Egypt cancelled a treasury bond sale on Monday as yields soared, with banks apparently unwilling to fund increasingly expensive and risky borrowing.
The central bank raised interest rates by 50 basis points in December but that move did not immediately feed into treasury yields as state-owned banks bid down rates at regular auctions to minimise the cost of government borrowing, bankers said.
But treasury yields have risen in recent weeks, with the 10-year bond jumping from 15.788 percent to 15.999 on Monday.
The Monetary Policy Committee (MPC) kept rates on hold last month, balancing its need to dampen inflation with efforts to stimulate growth. But economists now bet on a hike at the next meeting on March 17.
“The yields on treasuries… are signalling that the market is expecting a hike in interest rates in the upcoming MPC meeting, which in our view is definitely the expected direction in 2016,” said Hany Farahat, senior economist at CI Capital.
“The timing and magnitude depend on several factors.

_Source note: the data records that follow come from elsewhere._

Relaxed point defects in Bi2OS2 (P4/nmm)

Each is one defect in a periodic cell, named by the atoms that it adds and removes. Nearby atoms may have rearranged, and its site needn't be the most stable one. Unless it was free, the lattice is the bulk crystal's, which may come from another functional.

One interstitial H atom (Bi32HO16S32, charge +1), loosely relaxed in r2SCAN+rVV10:
81
Lattice="7.896 7.896 0 -7.896 7.896 0 0 0 13.9119" pbc="T T T"
O -6.916 6.917 0.001
O -2.955 6.917 0.002
O -4.934 9.1 0.172
H -4.934 9.719 0.945
Bi -2.96 4.906 1.242
Bi 0.991 4.888 1.225
Bi 1.044 8.858 1.247
Bi 4.878 8.857 1.247
Bi -2.965 12.783 1.224
Bi 0.987 12.802 1.242
Bi 0.749 0.883 1.326
Bi -2.722 8.779 1.326
S -1.019 2.948 2.602
S 2.956 3.022 2.611
S -4.94 6.929 2.583
S -0.982 6.903 2.613
S 2.957 6.913 2.587
S 6.896 6.905 2.612
S -0.962 10.845 2.602
S 2.956 10.847 2.594
Bi -0.985 2.967 5.125
Bi 2.967 2.974 5.131
Bi -4.931 6.913 5.086
Bi 2.966 6.917 5.102
Bi -0.976 10.861 5.126
Bi 2.966 10.86 5.114
Bi -0.989 6.924 5.156
Bi 6.925 6.925 5.155
S 0.975 0.998 5.464
S -2.967 4.943 5.479
S 0.976 4.944 5.467
S 4.936 4.943 5.466
S -2.96 8.895 5.461
S 0.982 8.888 5.477
S 4.929 8.888 5.475
S 0.982 12.839 5.481
S -0.988 2.977 8.447
S 2.967 2.976 8.425
S -4.931 6.924 8.42
S -0.987 6.922 8.429
S 2.966 6.916 8.419
S 6.918 6.922 8.429
S -0.977 10.873 8.446
S 2.965 10.871 8.426
Bi 0.98 1.015 8.821
Bi 0.978 4.948 8.761
Bi 4.935 4.948 8.764
Bi -2.986 4.966 8.767
Bi -2.963 8.911 8.824
Bi 0.992 8.892 8.785
Bi 4.922 8.892 8.785
Bi 1.003 12.863 8.767
S 0.981 4.925 11.287
S -3.016 4.987 11.306
S -6.884 8.891 11.334
S -2.978 8.892 11.335
S 1.005 8.869 11.298
S 4.925 8.868 11.297
S -2.947 12.82 11.289
S 1.05 12.883 11.305
Bi 2.959 3.007 12.584
Bi -4.937 6.761 12.608
Bi -0.969 6.878 12.639
Bi 2.96 6.885 12.626
Bi 2.96 10.813 12.631
Bi -1.007 14.775 12.638
Bi -0.979 2.957 12.659
Bi -0.999 10.854 12.658
O 0.934 2.967 13.891
O -1.01 4.935 13.9
O 2.961 4.898 13.898
O 0.998 6.885 13.887
O 4.922 6.885 13.887
O -0.941 8.858 13.905
O 2.961 8.86 13.888
O 6.863 8.858 13.905
O 1.003 10.843 13.902
O 4.918 10.843 13.902
O -2.91 10.863 13.891
O -0.963 12.832 13.9
O 2.961 12.814 13.893

One interstitial H atom (Bi32HO16S32, charge -1), relaxed in r2SCAN+rVV10:
81
Lattice="7.896 7.896 0 -7.896 7.896 0 0 0 13.9119" pbc="T T T"
O -0.979 0.987 0.015
O 0.982 2.968 -0.001
O 2.959 4.952 -0.001
O -2.96 6.903 -0.001
O -0.998 8.883 0.015
O 2.96 8.883 0.017
O -2.96 10.864 0
O 2.959 12.813 -0.001
O 0.981 14.799 -0.001
Bi -6.899 8.882 1.244
Bi -2.972 8.882 1.243
Bi -2.963 4.925 1.265
Bi 0.987 4.944 1.264
Bi 4.934 4.943 1.265
Bi 0.975 8.883 1.264
Bi 4.946 8.883 1.264
Bi 0.988 12.82 1.264
S 2.95 3.085 2.516
S -4.946 6.786 2.51
S -0.979 2.954 2.629
S -1.014 6.922 2.63
S 2.953 6.912 2.608
S -1.011 10.847 2.63
S 2.953 10.858 2.606
S -0.976 14.815 2.629
H -4.912 8.886 4.177
Bi -4.93 7.112 5.024
Bi -4.931 10.678 5.029
Bi 2.963 6.855 5.123
Bi 2.963 10.922 5.125
Bi -1.028 2.991 5.161
Bi -0.941 6.887 5.164
Bi 6.869 6.886 5.162
Bi -0.939 10.886 5.163
S 1.006 4.855 5.497
S -2.973 5.014 5.494
S 1.056 8.884 5.491
S 4.87 8.884 5.489
S -2.978 12.75 5.494
S 1.002 12.91 5.495
S 0.748 0.984 5.723
S -2.711 8.881 5.744
S -4.926 6.943 8.448
S 2.97 6.902 8.448
S -4.925 10.822 8.448
S 2.97 10.865 8.448
S -0.999 2.975 8.485
S -0.954 6.893 8.484
S 6.896 6.895 8.486
S -0.955 10.873 8.483
Bi 0.974 0.986 8.82
Bi -2.97 4.95 8.789
Bi 0.988 4.92 8.79
Bi -2.955 8.882 8.825
Bi 0.987 8.883 8.795
Bi 4.928 8.883 8.796
Bi -2.97 12.816 8.79
Bi 0.989 12.845 8.79
S -2.964 4.942 11.306
S 0.997 4.931 11.307
S -6.901 8.883 11.346
S 0.992 8.883 11.306
S 4.937 8.883 11.306
S -2.964 12.824 11.306
S 0.996 12.835 11.307
S -2.962 8.882 11.353
Bi -0.982 2.964 12.668
Bi 2.958 2.968 12.662
Bi -4.938 6.901 12.661
Bi -0.997 6.905 12.667
Bi 2.959 6.917 12.672
Bi 2.959 10.848 12.671
Bi -0.997 10.86 12.667
Bi -0.983 14.801 12.668
O -0.988 4.935 13.91
O 0.982 6.923 13.909
O 4.937 6.922 13.91
O -4.937 8.883 13.907
O 0.982 10.842 13.909
O 4.937 10.843 13.909
O -0.99 12.831 13.91

One interstitial Na atom (Bi32NaO16S32, charge +1), relaxed in r2SCAN+rVV10:
81
Lattice="7.896 7.896 0 -7.896 7.896 0 0 0 13.9119" pbc="T T T"
O 0.97 2.951 0.014
O 2.953 4.933 0.022
O -2.962 6.913 0.012
O -4.942 8.881 0.046
O 2.953 8.88 0.013
O -2.961 10.849 0.012
O 2.953 12.829 0.022
O 0.971 14.81 0.015
Bi 0.874 0.983 1.165
Bi -2.857 8.88 1.154
Bi -2.963 4.917 1.262
Bi 0.975 4.947 1.263
Bi 4.931 4.945 1.263
Bi 1.009 8.88 1.259
Bi 4.899 8.88 1.261
Bi 0.974 12.811 1.264
S -0.994 2.972 2.618
S -1.009 6.892 2.619
S 2.948 6.969 2.601
S 2.949 10.795 2.602
S -1.009 10.869 2.618
S -0.995 14.792 2.619
S 2.946 3.381 2.804
S -4.948 6.487 2.808
Na -4.902 8.883 3.442
Bi -0.917 2.927 5.123
Bi -1.063 6.945 5.124
Bi 2.952 6.974 5.105
Bi -1.063 10.823 5.122
Bi 2.95 10.791 5.106
Bi -0.917 14.837 5.122
Bi 2.952 3.255 5.386
Bi -4.949 6.614 5.387
S -6.844 8.882 5.467
S -3.029 8.882 5.486
S 0.93 8.883 5.501
S 4.983 8.88 5.498
S -2.942 4.848 5.606
S 0.955 5.028 5.612
S 4.959 5.023 5.609
S 0.956 12.739 5.615
S -0.975 2.95 8.46
S 2.952 2.994 8.521
S -4.943 6.873 8.521
S -1.019 6.915 8.464
S 2.952 6.916 8.456
S -1.018 10.848 8.462
S 2.951 10.846 8.454
S -0.976 14.811 8.464
Bi 0.976 0.987 8.845
Bi -2.963 4.905 8.845
Bi 0.964 4.955 8.844
Bi 4.934 4.957 8.845
Bi -2.973 8.882 8.849
Bi 0.978 8.882 8.815
Bi 4.92 8.885 8.82
Bi 0.966 12.804 8.843
S 0.985 0.986 11.344
S -2.967 8.881 11.345
S 0.976 8.88 11.325
S 4.936 8.88 11.327
S -2.959 4.926 11.359
S 0.975 4.935 11.358
S 4.938 4.938 11.357
S 0.976 12.824 11.358
Bi -1.02 2.987 12.638
Bi -0.969 6.873 12.633
Bi 6.876 6.878 12.639
Bi -0.97 10.887 12.632
Bi 2.952 2.951 12.688
Bi -4.944 6.912 12.689
Bi 2.953 6.905 12.665
Bi 2.953 10.857 12.665
O -0.994 4.932 13.904
O 0.976 6.926 13.905
O 4.927 6.927 13.907
O -1 8.88 13.903
O 6.909 8.88 13.91
O 0.976 10.836 13.906
O 4.927 10.835 13.907
O -0.993 12.828 13.904

One interstitial Na atom (Bi32NaO16S32, charge -1), loosely relaxed in r2SCAN+rVV10:
81
Lattice="7.896 7.896 0 -7.896 7.896 0 0 0 13.9119" pbc="T T T"
O 2.959 4.927 0.008
O -4.935 8.868 0.022
O 2.961 8.874 0.004
O -2.962 10.839 0.003
Bi 0.886 0.978 1.164
Bi -2.863 8.871 1.185
Bi -2.967 4.892 1.262
Bi 0.977 4.929 1.27
Bi 1.012 8.866 1.272
Bi 4.911 8.868 1.268
Bi -2.947 12.823 1.27
Bi 0.997 12.789 1.266
S -0.962 2.959 2.599
S -1.005 6.897 2.601
S 2.954 6.961 2.591
S 2.955 10.817 2.573
S -1.023 10.859 2.595
S -0.976 14.793 2.602
S -4.923 6.454 2.696
S 2.961 3.246 2.768
Na -5.007 8.753 3.617
Bi -0.822 2.907 5.145
Bi 6.926 7.039 5.148
Bi -0.998 7.052 5.148
Bi 2.962 7.099 5.119
Bi -1.154 10.792 5.142
Bi 2.963 11.027 5.119
Bi -4.917 6.183 5.284
Bi 2.976 3.231 5.376
S -3.097 8.776 5.537
S 0.955 9.083 5.491
S 4.963 9.073 5.495
S 1.071 5.098 5.582
S 4.845 5.1 5.578
S -6.815 8.789 5.573
S -2.522 4.938 5.702
S 0.545 12.809 5.677
S 2.972 6.967 8.446
S 2.966 10.92 8.417
S -0.911 2.958 8.464
S 2.973 3.015 8.503
S -4.93 6.825 8.474
S -0.97 6.96 8.474
S 6.909 6.963 8.477
S -1.046 10.846 8.459
Bi -2.937 4.931 8.803
Bi 0.987 4.972 8.803
Bi 4.936 4.972 8.805
Bi -6.89 8.884 8.8
Bi -2.982 8.882 8.792
Bi 0.988 8.928 8.774
Bi 4.932 8.93 8.769
Bi 0.96 12.825 8.796
S -2.936 4.921 11.335
S 0.995 4.943 11.321
S 4.942 4.941 11.32
S -6.892 8.871 11.314
S -2.965 8.869 11.306
S 0.986 8.885 11.29
S 4.946 8.887 11.288
S 0.976 12.813 11.326
Bi -1.012 2.973 12.624
Bi -0.977 6.869 12.642
Bi -0.969 10.864 12.634
Bi -1.004 14.76 12.638
Bi -4.936 6.901 12.677
Bi 2.957 6.893 12.671
Bi -4.934 10.835 12.68
Bi 2.957 10.839 12.651
O -0.975 0.976 13.89
O 0.986 2.94 13.91
O -0.968 4.921 13.888
O -2.957 6.899 13.909
O 0.985 6.921 13.9
O 4.938 6.92 13.898
O -1.003 8.873 13.897
O 0.979 10.818 13.881
O 4.941 10.815 13.879
O -1.003 12.817 13.891
O 2.96 12.805 13.897
O 0.98 14.796 13.904

One interstitial Li atom (Bi32LiO16S32, charge -1), loosely relaxed in r2SCAN+rVV10:
81
Lattice="7.896 7.896 0 -7.896 7.896 0 0 0 13.9119" pbc="T T T"
O -2.964 2.966 0.007
O -1.003 4.945 0.006
O 2.96 4.94 0.01
O -4.938 4.955 0.019
O -6.909 6.933 0.007
O -2.961 6.929 0.007
O -4.934 8.898 0.026
O 2.961 8.886 0.01
O -2.954 10.866 -0.001
O 0.989 10.859 0.008
O -0.971 12.841 0.006
Bi 0.914 0.993 1.219
Bi -2.888 8.89 1.22
Bi -2.947 4.95 1.281
Bi 0.993 4.956 1.278
Bi 4.928 4.956 1.279
Bi 1.004 8.901 1.282
Bi 4.92 8.9 1.281
Bi 0.975 12.846 1.28
S -1.013 2.971 2.593
S -1.013 6.909 2.597
S 2.956 6.9 2.591
S 2.952 10.824 2.601
S -0.976 10.867 2.595
S -0.976 14.81 2.599
S 2.957 3.178 2.709
S -4.943 6.869 2.766
Li -4.94 9.014 3.687
Bi -0.985 2.842 5.135
Bi 2.961 6.746 5.135
Bi -1.151 6.985 5.14
Bi -0.984 10.734 5.136
Bi 2.961 10.699 5.136
Bi -0.819 14.879 5.141
Bi 2.963 3.518 5.299
Bi -4.932 6.731 5.37
S -6.728 9.043 5.429
S -3.157 9.044 5.44
S -3.045 4.794 5.53
S 0.985 8.664 5.491
S 4.935 8.67 5.502
S 1.066 12.69 5.543
S 0.563 4.955 5.604
S -2.547 12.843 5.597
S -0.989 2.908 8.449
S -1.05 6.922 8.445
S 2.961 6.853 8.436
S 2.976 10.796 8.442
S -0.904 14.807 8.439
S 2.966 3.045 8.458
S -4.918 6.866 8.507
S -0.972 10.819 8.451
Bi -2.961 4.894 8.798
Bi 0.949 4.937 8.795
Bi 0.984 8.845 8.777
Bi 4.935 8.84 8.779
Bi -6.899 8.89 8.792
Bi -2.972 8.895 8.795
Bi -2.931 12.834 8.794
Bi 0.988 12.793 8.802
S 0.995 0.999 11.3
S -2.952 4.928 11.316
S 0.974 4.946 11.325
S -2.955 8.897 11.303
S 0.992 8.877 11.3
S 4.943 8.875 11.303
S -2.935 12.842 11.323
S 0.995 12.826 11.323
Bi -1.002 2.993 12.658
Bi 2.96 2.967 12.688
Bi -4.937 6.93 12.687
Bi -0.968 6.908 12.656
Bi 2.96 6.922 12.674
Bi 6.886 6.908 12.654
Bi -0.976 10.89 12.658
Bi 2.96 10.88 12.683
O -0.99 0.994 13.908
O 0.978 2.967 13.91
O 0.983 6.922 13.906
O 4.938 6.92 13.906
O -0.987 8.891 13.907

One interstitial Li atom (Bi64LiO32S64, charge +1), relaxed in r2SCAN+rVV10:
161
Lattice="-15.792 0 0 0 -15.792 0 -7.896 -7.896 13.9119" pbc="T T T"
O -12.83 -14.804 0.01
O -12.831 -10.863 0.004
O -12.831 -2.955 0.004
Bi -14.872 -14.804 1.18
Bi -10.783 -14.804 1.17
Bi -6.893 -14.805 1.242
Bi -2.974 -14.805 1.242
Bi -10.85 -10.85 1.245
Bi -6.906 -10.854 1.24
Bi -2.964 -10.854 1.239
Bi -14.814 -10.849 1.244
Bi -14.802 -6.909 1.243
Bi -10.859 -6.909 1.244
Bi -6.909 -6.909 1.24
Bi -2.961 -6.909 1.24
Bi -14.812 -2.967 1.245
Bi -10.849 -2.968 1.244
Bi -6.906 -2.965 1.24
Bi -2.964 -2.964 1.24
S -16.789 -16.789 2.589
S -8.868 -16.79 2.583
S -4.933 -16.777 2.587
S -16.791 -12.823 2.583
S -8.869 -12.825 2.587
S -4.933 -12.836 2.587
S -16.782 -8.881 2.592
S -12.83 -8.874 2.595
S -8.875 -8.881 2.592
S -4.933 -8.889 2.591
S -16.783 -4.94 2.592
S -12.827 -4.947 2.594
S -8.876 -4.939 2.593
S -4.933 -4.933 2.591
S -12.827 -16.932 2.746
S -12.835 -12.683 2.744
Li -12.778 -14.806 3.533
Bi -16.765 -16.762 5.096
Bi -8.902 -16.763 5.089
Bi -4.936 -16.769 5.098
Bi -16.762 -12.846 5.09
Bi -8.899 -12.844 5.095
Bi -4.938 -12.839 5.099
Bi -16.821 -8.859 5.098
Bi -8.842 -8.859 5.099
Bi -4.937 -8.909 5.096
Bi -12.831 -8.831 5.103
Bi -16.822 -4.956 5.098
Bi -12.833 -4.984 5.102
Bi -8.841 -4.957 5.099
Bi -4.937 -4.907 5.097
Bi -12.835 -16.987 5.338
Bi -12.837 -12.621 5.335
S -14.709 -14.814 5.357
S -10.949 -14.795 5.359
S -14.837 -18.806 5.516
S -10.82 -18.817 5.527
S -18.747 -18.735 5.46
S -6.92 -18.729 5.457
S -18.734 -14.802 5.459
S -6.928 -14.808 5.459
S -18.742 -10.881 5.457
S -6.914 -10.874 5.461
S -14.842 -10.792 5.527
S -10.825 -10.803 5.514
S -18.785 -6.904 5.465
S -14.825 -6.91 5.468
S -10.837 -6.907 5.468
S -6.876 -6.914 5.466
S -16.777 -16.775 8.435
S -8.892 -16.772 8.429
S -4.936 -16.778 8.432
S -16.774 -12.834 8.43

The sooner the Central Bank of Egypt devalues the pound the less they would need to increase policy rates going forward.”
Import-dependent Egypt’s currency has faced downward pressure since the 2011 uprising drove away tourists and foreign investors. Forex reserves have more than halved since the revolt to some $16 billion.
To preserve dollars for essential imports like food and fuel, the central bank has rationed forex supplies, hampering trade. The crisis has worsened since the bombing of a Russian passenger plane in October further hit tourism.
Businesses and economists say devaluation is necessary, but the central bank has resisted to avoid stoking inflation, already in double digits, and prompting a new cycle of downward pressure that it lacks the firepower to stave off.
That leaves it with little option, economists say, than to raise rates to make Egyptian pound investments more attractive.
Egypt’s lending and deposit rates are already high at 10.25 and 9.25 percent respectively, however, and economists say higher rates could undermine growth.
It could also prove expensive for the government, whose debt servicing accounts for about a quarter of spending.
Angus Blair, chief operating officer of Pharos Holding, forecast a 50-basis-point increase as the government seeks to raise paper to cover its budget.
“You are getting to a level that is uncomfortable for Egypt but… private sector and household debt are very low which… helps counterbalance (the impact) on the overall economy,” he said.